The Eames Lounge Chair Wood (LCW) (also known as Low Chair Wood or Eames Plywood Lounge Chair) is a chair designed by husband and wife team Charles and Ray Eames. Designers of some of the most iconic furniture of the twentieth century.
The chair was designed using technology for molding plywood that the Eames developed before and during The Second World War. Before American involvement in the war, Charles and his friend, architect Eero Saarinen, entered a line of furniture into the Museum of Modern Art’s “Organic Furniture Competition” in 1940, exploring the natural evolution of furniture in response to the rapidly changing world. Charles and Eero won the competition. However, production of the initially designed chairs was postponed due to production difficulties, and then by the United States entry into WWII.

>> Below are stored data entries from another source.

HSE06 run on NaLi5Se6 in R32, #155 finished: theoretical E_gap = 0.0 eV
HSE06 run on BaZrHf2O7 in C2, #5, constrained to the BaZrTi2O7 lattice finished: average nearest-neighbor distance ⟨dNN⟩ = 1.981 angstrom, average distance from the Hf site to its 4 nearest neighbors = 1.927 angstrom
PBEsol run on Rb2PdSSe in C2/m, #12, ordered C2/m structure with 100% unlike-atom pairs finished: energy difference ΔE with respect to the Imm2 ordered configuration = 0.687 meV atom⁻¹
r2SCAN run on Ti7CoCu8 in Pmm2 finished: formation energy = -0.1 eV per atom
PBEsol run on CuIrNiAl in Pmmm finished: crystallographic density Dx = 11.58 g/cm3, average nearest-neighbor distance ⟨dNN⟩ = 2.507 angstrom, a-axis lattice constant = 2.976 angstrom, lattice constant b = 4.036 angstrom, lattice parameter c = 4.076 angstrom, average distance from the Cu site to its 14 nearest neighbors = 2.682 angstrom
TASK run on MgScNO in Pbcm, #57 finished: CBM effective mass = 0.70 m_0
r2SCAN run on MnFe2PtNi2 in P4mm, #99, +2% (001) biaxial strain (remark: doubtful) finished: total magnetic moment per atom = 0.0 Bohr magnetons per atom
PET-MAD-S 1.6 (machine-learned potential) run on CaRh3Si2 in P6/mmm, #191 finished: formation energy = -1.0 eV per atom
EAM (force field) run on auricupride (AuCu3), [001], [110] shear strain component = +1.2% finished: E_strained − E_unstrained = 0.455 meV atom⁻¹, shear stress τ = 0.934 GPa
PET-MAD-S 1.6 (machine-learned potential) run on Cu2Ge2SSe3 in Cmmm, #65 finished: formation energy = -0.1 eV per atom
r2SCAN run on HfTi2MoC2N2 in C2, Imm2 order finished: atomic volume = 11 A^3/atom
r²SCAN+D3(BJ) run on Ca2PbCl6 in P-31m, #162, -1.5% (0001) biaxial strain finished: E_strained − E_unstrained = 2.401 meV atom⁻¹, average in-plane stress (tensile positive) = -0.794 GPa
SCAN+rVV10 run on IrF4 in Fdd2, #43, at a pressure of 2.5 GPa finished: theoretical E_gap = 0.5 eV
PBEsol run on Zr2VN3 in Immm, #71, ε_[100] = +0.5%, uniaxial finished: distance from Zr to its farthest first-shell neighbor = 2.271 angstrom, ⟨ε⊥⟩ = -0.137 %
HSE06 run on Mg2C in Fm-3m, #225, -1.5% (001) biaxial strain finished: theoretical E_gap = 1.4 eV
HSE06 run on Y3Sc3Al2N8 in R3m, #160 finished: theoretical Eg (direct) = 1.863 eV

This interruption proved fortuitous to Charles. He began making molded plywood splints for the U.S. Air Force. The splints were modelled after his own leg and allowed him to hone the technique of molding the plywood into complex curves. The LCW was a result of this experience. Parallel manufacturing techniques, also during World War II, were used by Isidor Zuckermann’s firm in the United Kingdom to manufacture types of aeroplane wings and submarine parts.
Today a LCW chair manufactured under license by Vitra will set you back around £890, cheaper than a submarine.